What to do :: Take the material below and reproduce, word for word, only the lines from the line with "Ag1 C1 N1 O1" through the line with "ε′(633 nm): -5.7".
##### Record excerpts #####
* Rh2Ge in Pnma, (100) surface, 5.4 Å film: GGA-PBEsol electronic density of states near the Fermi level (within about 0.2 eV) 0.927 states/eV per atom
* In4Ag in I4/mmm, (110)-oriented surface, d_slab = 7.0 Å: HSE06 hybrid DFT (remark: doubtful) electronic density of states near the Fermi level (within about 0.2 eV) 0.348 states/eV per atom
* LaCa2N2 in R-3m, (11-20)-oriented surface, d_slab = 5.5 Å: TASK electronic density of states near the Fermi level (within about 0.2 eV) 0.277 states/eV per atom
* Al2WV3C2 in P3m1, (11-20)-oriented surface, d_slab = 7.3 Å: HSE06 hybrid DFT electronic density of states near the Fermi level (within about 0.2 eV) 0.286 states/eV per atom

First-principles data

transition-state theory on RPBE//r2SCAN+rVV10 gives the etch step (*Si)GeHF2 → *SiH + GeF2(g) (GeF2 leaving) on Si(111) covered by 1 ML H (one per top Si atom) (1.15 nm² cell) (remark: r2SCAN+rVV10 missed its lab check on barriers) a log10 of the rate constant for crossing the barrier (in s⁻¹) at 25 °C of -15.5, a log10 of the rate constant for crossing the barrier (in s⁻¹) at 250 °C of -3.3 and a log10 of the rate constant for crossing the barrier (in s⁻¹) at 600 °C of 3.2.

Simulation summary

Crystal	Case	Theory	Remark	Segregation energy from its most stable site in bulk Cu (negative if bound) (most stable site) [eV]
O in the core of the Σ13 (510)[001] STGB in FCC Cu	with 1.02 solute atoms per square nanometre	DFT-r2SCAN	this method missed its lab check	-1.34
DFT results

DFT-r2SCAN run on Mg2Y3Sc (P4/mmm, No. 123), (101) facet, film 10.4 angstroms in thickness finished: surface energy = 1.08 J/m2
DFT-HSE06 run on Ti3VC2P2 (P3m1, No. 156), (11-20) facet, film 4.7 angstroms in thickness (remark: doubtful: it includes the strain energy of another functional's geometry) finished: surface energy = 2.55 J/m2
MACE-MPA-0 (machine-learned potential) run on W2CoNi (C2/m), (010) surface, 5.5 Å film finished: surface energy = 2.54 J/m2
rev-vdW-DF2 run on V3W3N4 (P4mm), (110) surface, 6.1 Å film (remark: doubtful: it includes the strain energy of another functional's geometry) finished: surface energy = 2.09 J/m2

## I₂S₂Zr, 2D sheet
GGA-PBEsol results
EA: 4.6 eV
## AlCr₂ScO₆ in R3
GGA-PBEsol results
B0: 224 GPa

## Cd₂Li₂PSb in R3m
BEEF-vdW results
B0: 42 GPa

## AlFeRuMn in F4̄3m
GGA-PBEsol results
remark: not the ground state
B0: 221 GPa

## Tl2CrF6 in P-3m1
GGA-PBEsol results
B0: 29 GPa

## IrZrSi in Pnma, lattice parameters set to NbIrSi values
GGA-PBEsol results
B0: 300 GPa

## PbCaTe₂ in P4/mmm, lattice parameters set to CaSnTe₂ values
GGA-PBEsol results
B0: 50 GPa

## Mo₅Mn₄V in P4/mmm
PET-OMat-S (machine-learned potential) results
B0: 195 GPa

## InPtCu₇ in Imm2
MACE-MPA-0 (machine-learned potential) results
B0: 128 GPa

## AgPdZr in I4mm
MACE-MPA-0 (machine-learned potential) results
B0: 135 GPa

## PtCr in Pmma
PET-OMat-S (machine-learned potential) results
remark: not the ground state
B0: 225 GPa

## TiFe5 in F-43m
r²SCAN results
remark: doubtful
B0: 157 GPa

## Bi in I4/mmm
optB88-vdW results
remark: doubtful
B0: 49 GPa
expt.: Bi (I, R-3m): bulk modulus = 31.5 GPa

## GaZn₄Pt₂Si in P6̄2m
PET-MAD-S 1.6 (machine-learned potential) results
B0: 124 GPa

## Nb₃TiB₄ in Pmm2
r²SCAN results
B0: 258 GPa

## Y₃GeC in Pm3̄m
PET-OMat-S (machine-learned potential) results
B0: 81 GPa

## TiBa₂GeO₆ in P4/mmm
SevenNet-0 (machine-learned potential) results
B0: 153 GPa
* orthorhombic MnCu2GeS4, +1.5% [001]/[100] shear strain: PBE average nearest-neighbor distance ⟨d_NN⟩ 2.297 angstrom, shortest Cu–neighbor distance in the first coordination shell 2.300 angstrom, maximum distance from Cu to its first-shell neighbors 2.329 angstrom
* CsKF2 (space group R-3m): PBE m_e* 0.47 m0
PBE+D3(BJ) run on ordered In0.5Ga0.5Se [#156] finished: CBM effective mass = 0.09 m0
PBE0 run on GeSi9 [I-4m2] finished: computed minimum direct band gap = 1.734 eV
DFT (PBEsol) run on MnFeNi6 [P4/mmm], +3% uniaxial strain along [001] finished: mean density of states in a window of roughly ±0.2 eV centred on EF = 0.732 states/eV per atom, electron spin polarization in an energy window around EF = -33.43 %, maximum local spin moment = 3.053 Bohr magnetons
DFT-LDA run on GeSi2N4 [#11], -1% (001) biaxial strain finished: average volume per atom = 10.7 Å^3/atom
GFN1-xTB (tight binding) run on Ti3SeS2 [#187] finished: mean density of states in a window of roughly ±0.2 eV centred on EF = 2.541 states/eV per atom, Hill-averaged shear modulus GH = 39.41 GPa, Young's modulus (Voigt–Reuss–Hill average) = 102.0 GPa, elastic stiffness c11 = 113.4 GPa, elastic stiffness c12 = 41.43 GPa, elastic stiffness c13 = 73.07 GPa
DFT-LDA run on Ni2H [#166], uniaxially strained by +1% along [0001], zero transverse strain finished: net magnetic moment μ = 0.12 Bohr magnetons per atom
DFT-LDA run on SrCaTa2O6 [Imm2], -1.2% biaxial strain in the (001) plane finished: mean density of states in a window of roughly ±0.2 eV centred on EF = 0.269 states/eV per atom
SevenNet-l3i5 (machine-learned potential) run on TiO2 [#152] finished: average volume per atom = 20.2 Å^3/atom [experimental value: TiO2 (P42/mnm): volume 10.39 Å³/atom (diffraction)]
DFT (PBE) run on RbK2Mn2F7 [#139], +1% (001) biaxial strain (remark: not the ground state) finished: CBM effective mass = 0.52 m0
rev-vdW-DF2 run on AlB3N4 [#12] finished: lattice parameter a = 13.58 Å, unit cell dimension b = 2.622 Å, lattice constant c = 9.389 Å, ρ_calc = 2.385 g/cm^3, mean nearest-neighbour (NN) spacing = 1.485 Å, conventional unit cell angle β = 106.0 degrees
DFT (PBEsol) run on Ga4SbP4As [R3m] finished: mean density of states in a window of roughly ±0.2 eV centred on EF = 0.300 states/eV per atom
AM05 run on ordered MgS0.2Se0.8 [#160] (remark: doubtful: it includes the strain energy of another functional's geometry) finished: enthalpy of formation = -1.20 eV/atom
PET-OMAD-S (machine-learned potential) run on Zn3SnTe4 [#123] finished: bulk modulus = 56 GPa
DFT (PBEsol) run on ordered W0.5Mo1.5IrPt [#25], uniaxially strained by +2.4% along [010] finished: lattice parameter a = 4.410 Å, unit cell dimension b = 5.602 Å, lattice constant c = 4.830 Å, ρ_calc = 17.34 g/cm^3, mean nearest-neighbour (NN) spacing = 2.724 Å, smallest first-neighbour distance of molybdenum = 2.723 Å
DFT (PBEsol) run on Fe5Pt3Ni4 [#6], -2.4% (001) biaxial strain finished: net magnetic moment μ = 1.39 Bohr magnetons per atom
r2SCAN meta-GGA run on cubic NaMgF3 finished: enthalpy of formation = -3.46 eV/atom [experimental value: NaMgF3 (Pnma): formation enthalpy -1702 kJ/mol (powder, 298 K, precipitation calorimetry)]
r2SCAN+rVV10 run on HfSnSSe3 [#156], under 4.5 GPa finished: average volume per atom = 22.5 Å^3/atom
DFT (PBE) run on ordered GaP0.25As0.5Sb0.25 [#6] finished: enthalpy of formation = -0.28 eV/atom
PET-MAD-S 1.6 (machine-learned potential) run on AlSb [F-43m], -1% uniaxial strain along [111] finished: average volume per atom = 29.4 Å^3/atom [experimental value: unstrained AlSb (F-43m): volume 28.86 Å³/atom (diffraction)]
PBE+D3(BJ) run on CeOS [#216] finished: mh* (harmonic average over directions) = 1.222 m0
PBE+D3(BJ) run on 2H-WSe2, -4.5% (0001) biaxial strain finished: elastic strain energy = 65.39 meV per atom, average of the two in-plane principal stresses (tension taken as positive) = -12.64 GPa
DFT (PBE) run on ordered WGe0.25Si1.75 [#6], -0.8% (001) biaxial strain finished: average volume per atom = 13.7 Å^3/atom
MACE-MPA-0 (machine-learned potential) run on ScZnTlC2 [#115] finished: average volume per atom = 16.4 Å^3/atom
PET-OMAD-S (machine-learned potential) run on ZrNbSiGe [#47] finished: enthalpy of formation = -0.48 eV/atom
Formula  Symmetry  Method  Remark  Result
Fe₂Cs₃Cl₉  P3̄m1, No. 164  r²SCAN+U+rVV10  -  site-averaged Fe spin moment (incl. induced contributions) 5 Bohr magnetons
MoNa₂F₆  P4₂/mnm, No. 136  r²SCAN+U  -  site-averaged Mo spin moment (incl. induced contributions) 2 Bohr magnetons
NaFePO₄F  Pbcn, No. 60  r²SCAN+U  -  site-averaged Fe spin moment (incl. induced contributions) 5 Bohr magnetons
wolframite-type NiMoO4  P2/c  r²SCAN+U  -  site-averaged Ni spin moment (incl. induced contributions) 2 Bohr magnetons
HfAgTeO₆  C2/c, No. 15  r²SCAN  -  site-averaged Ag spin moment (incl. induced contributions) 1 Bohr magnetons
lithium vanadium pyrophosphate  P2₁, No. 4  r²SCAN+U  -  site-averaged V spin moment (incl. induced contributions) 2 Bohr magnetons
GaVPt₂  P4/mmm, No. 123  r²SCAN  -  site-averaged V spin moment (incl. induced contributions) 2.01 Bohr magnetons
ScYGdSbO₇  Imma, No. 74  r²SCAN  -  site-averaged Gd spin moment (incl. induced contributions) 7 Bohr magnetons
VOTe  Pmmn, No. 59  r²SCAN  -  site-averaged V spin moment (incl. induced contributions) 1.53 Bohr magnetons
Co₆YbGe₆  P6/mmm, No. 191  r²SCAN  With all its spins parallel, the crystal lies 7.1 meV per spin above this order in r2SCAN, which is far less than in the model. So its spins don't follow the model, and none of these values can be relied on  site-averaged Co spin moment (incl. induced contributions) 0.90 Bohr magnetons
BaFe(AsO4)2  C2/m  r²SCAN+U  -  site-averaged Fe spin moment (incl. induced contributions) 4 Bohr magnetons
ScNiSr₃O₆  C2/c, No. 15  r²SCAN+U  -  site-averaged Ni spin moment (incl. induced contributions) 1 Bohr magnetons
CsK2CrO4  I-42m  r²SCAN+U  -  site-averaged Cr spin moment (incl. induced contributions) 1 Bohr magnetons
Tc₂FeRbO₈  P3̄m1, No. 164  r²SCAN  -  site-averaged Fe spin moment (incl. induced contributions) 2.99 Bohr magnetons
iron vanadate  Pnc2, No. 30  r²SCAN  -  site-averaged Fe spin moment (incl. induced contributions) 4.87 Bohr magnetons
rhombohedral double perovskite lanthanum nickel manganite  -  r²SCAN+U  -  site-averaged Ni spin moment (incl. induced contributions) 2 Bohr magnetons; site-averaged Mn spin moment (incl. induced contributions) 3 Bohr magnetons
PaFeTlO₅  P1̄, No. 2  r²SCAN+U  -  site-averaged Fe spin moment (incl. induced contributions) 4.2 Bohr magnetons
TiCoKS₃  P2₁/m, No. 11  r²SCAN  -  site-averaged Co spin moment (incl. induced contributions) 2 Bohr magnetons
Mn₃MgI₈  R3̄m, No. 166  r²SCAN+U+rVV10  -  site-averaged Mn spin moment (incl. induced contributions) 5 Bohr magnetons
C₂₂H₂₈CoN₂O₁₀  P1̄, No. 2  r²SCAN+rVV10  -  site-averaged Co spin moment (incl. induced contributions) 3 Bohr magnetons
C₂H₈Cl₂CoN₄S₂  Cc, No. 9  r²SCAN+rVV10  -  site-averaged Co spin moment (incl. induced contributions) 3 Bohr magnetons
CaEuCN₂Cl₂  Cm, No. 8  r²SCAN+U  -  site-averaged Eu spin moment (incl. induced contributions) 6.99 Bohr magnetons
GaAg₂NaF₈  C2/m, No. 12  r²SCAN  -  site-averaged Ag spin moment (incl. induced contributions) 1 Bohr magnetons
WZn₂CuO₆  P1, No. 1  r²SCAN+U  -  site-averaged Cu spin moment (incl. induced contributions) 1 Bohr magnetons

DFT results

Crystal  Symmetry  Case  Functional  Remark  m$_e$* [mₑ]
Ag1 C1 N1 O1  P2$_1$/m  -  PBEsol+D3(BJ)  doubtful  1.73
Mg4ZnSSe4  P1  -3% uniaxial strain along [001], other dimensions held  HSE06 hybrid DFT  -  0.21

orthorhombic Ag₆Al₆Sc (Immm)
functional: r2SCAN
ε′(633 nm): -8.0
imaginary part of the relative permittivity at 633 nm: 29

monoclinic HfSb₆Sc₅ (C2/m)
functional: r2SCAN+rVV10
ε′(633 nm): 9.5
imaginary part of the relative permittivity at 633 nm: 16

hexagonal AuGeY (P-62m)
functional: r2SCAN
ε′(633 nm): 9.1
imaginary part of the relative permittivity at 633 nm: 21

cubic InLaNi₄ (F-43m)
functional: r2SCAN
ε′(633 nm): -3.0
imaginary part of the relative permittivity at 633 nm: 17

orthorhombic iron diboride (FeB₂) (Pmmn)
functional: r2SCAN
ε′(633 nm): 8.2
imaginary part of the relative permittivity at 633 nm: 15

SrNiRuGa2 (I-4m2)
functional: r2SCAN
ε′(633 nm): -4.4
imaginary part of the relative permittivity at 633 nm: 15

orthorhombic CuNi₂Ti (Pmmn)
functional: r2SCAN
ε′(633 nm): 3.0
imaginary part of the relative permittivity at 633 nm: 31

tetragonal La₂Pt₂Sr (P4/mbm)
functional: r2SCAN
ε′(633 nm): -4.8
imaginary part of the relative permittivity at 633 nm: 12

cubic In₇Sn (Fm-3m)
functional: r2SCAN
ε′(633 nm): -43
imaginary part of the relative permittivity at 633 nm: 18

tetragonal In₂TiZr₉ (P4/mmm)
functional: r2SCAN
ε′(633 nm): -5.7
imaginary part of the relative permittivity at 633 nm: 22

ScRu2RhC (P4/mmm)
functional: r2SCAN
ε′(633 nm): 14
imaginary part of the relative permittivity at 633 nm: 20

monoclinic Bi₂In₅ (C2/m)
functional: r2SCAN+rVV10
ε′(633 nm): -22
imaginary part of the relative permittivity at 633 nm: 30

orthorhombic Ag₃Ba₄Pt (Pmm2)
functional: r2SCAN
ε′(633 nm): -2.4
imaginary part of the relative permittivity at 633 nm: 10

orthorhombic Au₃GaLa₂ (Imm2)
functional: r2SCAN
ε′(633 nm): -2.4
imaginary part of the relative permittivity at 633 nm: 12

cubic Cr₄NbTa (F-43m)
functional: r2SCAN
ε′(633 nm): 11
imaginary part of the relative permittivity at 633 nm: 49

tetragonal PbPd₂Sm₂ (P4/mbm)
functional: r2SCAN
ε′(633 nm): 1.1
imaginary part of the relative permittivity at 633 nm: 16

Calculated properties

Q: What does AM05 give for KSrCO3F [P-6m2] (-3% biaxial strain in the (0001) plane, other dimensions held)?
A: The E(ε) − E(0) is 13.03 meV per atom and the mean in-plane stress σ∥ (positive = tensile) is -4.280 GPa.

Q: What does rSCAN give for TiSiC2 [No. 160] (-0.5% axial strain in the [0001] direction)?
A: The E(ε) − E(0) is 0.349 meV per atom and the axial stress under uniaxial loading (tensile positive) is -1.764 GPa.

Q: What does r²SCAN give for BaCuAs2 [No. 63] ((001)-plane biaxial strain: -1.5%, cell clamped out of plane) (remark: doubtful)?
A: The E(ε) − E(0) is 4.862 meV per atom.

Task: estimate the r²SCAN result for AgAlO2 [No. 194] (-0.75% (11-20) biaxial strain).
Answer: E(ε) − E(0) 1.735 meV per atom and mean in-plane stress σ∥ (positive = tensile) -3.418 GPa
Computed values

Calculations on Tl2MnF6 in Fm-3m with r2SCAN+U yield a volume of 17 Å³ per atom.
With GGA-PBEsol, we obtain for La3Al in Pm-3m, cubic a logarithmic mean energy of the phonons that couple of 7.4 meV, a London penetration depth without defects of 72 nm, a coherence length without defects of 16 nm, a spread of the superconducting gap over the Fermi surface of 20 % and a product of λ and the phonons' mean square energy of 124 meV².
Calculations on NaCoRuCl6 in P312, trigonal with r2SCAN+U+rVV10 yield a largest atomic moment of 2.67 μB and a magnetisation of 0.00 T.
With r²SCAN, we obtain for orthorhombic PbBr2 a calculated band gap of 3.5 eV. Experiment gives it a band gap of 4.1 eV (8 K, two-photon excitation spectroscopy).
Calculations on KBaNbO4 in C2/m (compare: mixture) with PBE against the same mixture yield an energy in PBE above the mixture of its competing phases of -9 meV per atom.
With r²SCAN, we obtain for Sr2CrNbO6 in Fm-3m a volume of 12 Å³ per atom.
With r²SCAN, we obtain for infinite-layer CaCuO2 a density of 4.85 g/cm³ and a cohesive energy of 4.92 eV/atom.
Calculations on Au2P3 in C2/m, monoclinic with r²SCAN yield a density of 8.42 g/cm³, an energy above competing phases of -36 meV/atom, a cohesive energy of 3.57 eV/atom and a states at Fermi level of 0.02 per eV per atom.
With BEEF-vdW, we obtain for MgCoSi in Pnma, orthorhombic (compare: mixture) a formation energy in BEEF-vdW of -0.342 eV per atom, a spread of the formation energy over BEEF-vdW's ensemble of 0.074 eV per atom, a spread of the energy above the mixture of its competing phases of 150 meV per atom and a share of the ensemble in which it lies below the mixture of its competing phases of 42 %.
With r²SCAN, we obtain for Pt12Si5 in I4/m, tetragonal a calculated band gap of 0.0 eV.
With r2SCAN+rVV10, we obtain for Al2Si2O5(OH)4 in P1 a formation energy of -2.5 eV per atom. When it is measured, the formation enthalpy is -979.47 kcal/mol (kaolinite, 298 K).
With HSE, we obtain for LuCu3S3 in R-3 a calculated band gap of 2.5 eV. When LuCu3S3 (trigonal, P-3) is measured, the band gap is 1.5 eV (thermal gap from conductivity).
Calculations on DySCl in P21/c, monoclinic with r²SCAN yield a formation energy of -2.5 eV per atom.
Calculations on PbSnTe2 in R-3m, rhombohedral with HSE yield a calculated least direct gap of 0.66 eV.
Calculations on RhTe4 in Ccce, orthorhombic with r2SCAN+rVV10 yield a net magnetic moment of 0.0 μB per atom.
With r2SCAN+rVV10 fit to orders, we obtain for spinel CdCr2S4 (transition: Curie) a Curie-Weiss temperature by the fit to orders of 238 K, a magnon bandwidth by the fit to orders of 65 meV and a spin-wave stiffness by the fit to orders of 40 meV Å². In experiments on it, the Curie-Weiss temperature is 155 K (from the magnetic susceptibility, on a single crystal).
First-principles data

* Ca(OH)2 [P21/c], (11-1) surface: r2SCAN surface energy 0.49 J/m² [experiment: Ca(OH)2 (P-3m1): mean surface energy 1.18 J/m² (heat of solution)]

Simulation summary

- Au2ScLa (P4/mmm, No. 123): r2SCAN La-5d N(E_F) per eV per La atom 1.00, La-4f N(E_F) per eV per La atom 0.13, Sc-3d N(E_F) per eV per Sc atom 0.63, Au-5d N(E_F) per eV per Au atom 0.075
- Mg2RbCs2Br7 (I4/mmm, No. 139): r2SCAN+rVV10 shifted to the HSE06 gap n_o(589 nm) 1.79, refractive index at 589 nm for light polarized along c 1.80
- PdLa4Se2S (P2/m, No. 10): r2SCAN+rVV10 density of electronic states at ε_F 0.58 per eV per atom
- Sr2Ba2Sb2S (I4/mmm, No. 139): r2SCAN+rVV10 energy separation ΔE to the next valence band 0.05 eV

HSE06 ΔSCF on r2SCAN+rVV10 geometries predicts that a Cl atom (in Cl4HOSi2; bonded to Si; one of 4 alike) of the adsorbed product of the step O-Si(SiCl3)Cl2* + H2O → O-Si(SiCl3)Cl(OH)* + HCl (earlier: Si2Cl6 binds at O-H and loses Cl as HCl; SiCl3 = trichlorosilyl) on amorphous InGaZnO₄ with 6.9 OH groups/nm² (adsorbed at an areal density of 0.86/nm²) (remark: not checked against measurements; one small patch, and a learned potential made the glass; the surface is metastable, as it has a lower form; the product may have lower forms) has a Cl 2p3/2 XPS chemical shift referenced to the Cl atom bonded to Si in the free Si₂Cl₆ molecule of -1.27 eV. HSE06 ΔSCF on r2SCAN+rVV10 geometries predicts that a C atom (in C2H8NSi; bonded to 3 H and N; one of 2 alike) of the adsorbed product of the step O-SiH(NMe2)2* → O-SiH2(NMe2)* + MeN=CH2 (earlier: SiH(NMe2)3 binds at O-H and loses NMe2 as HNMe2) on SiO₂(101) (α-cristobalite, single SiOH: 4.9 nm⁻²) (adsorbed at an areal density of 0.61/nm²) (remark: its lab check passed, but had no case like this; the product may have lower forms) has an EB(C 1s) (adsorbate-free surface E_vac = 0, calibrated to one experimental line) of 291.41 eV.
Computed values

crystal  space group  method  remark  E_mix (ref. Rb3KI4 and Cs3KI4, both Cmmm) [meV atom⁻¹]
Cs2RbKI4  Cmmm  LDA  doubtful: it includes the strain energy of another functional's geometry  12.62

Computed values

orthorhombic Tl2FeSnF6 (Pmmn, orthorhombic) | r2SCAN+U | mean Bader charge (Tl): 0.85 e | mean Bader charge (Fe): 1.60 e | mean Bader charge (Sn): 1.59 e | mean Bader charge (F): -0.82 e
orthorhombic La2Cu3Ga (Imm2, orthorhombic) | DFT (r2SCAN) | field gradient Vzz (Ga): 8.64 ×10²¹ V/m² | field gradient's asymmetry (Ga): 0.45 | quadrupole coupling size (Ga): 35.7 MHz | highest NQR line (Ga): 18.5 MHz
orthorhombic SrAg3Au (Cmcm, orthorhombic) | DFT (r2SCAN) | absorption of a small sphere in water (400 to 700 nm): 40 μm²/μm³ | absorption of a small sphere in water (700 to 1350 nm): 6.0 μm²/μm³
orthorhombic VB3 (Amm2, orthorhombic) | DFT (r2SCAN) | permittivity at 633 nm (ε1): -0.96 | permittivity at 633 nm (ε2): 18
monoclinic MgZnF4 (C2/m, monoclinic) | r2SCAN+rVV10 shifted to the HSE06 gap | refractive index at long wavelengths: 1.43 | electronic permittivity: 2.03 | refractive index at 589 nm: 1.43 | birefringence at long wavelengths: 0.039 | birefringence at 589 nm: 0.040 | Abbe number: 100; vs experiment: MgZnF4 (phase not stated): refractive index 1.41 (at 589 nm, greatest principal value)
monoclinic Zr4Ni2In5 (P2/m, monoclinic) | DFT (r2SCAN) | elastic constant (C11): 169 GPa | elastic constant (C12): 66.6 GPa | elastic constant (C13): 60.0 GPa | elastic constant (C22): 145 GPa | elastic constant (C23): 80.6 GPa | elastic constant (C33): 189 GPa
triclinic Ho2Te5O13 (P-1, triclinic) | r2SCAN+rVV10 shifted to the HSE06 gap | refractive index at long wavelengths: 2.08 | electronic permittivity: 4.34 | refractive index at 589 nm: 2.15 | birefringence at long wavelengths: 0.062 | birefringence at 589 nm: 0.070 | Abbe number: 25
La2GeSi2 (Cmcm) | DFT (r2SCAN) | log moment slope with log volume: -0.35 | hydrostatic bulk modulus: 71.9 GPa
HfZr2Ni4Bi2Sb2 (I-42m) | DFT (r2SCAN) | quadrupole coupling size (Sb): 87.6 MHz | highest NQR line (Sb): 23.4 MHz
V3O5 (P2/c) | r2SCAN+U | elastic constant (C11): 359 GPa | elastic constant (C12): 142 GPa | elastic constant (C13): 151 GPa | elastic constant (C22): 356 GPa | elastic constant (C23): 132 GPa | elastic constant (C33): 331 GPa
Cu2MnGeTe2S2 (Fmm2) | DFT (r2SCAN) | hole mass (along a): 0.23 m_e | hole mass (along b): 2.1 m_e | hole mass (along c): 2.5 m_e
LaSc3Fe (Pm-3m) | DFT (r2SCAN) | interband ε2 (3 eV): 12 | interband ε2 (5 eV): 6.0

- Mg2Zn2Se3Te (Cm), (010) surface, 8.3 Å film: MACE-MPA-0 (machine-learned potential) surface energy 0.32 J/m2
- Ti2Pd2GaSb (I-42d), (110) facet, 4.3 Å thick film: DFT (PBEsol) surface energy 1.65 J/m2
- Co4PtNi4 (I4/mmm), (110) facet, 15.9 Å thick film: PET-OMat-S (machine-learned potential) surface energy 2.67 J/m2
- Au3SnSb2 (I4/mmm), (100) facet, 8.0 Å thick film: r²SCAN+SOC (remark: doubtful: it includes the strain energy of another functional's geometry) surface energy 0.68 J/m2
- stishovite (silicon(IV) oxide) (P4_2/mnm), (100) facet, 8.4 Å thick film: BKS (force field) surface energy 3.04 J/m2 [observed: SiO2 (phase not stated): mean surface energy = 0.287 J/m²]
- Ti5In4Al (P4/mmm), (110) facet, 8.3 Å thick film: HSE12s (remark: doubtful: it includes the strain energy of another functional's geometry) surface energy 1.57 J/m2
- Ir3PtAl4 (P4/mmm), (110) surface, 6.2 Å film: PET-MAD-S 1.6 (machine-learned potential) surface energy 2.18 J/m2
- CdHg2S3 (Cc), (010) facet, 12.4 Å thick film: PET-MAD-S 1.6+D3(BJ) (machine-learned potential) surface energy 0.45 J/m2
#####
Answer to the exercise ::
Ag1 C1 N1 O1  P2$_1$/m  -  PBEsol+D3(BJ)  doubtful  1.73
Mg4ZnSSe4  P1  -3% uniaxial strain along [001], other dimensions held  HSE06 hybrid DFT  -  0.21

orthorhombic Ag₆Al₆Sc (Immm)
functional: r2SCAN
ε′(633 nm): -8.0
imaginary part of the relative permittivity at 633 nm: 29

monoclinic HfSb₆Sc₅ (C2/m)
functional: r2SCAN+rVV10
ε′(633 nm): 9.5
imaginary part of the relative permittivity at 633 nm: 16

hexagonal AuGeY (P-62m)
functional: r2SCAN
ε′(633 nm): 9.1
imaginary part of the relative permittivity at 633 nm: 21

cubic InLaNi₄ (F-43m)
functional: r2SCAN
ε′(633 nm): -3.0
imaginary part of the relative permittivity at 633 nm: 17

orthorhombic iron diboride (FeB₂) (Pmmn)
functional: r2SCAN
ε′(633 nm): 8.2
imaginary part of the relative permittivity at 633 nm: 15

SrNiRuGa2 (I-4m2)
functional: r2SCAN
ε′(633 nm): -4.4
imaginary part of the relative permittivity at 633 nm: 15

orthorhombic CuNi₂Ti (Pmmn)
functional: r2SCAN
ε′(633 nm): 3.0
imaginary part of the relative permittivity at 633 nm: 31

tetragonal La₂Pt₂Sr (P4/mbm)
functional: r2SCAN
ε′(633 nm): -4.8
imaginary part of the relative permittivity at 633 nm: 12

cubic In₇Sn (Fm-3m)
functional: r2SCAN
ε′(633 nm): -43
imaginary part of the relative permittivity at 633 nm: 18

tetragonal In₂TiZr₉ (P4/mmm)
functional: r2SCAN
ε′(633 nm): -5.7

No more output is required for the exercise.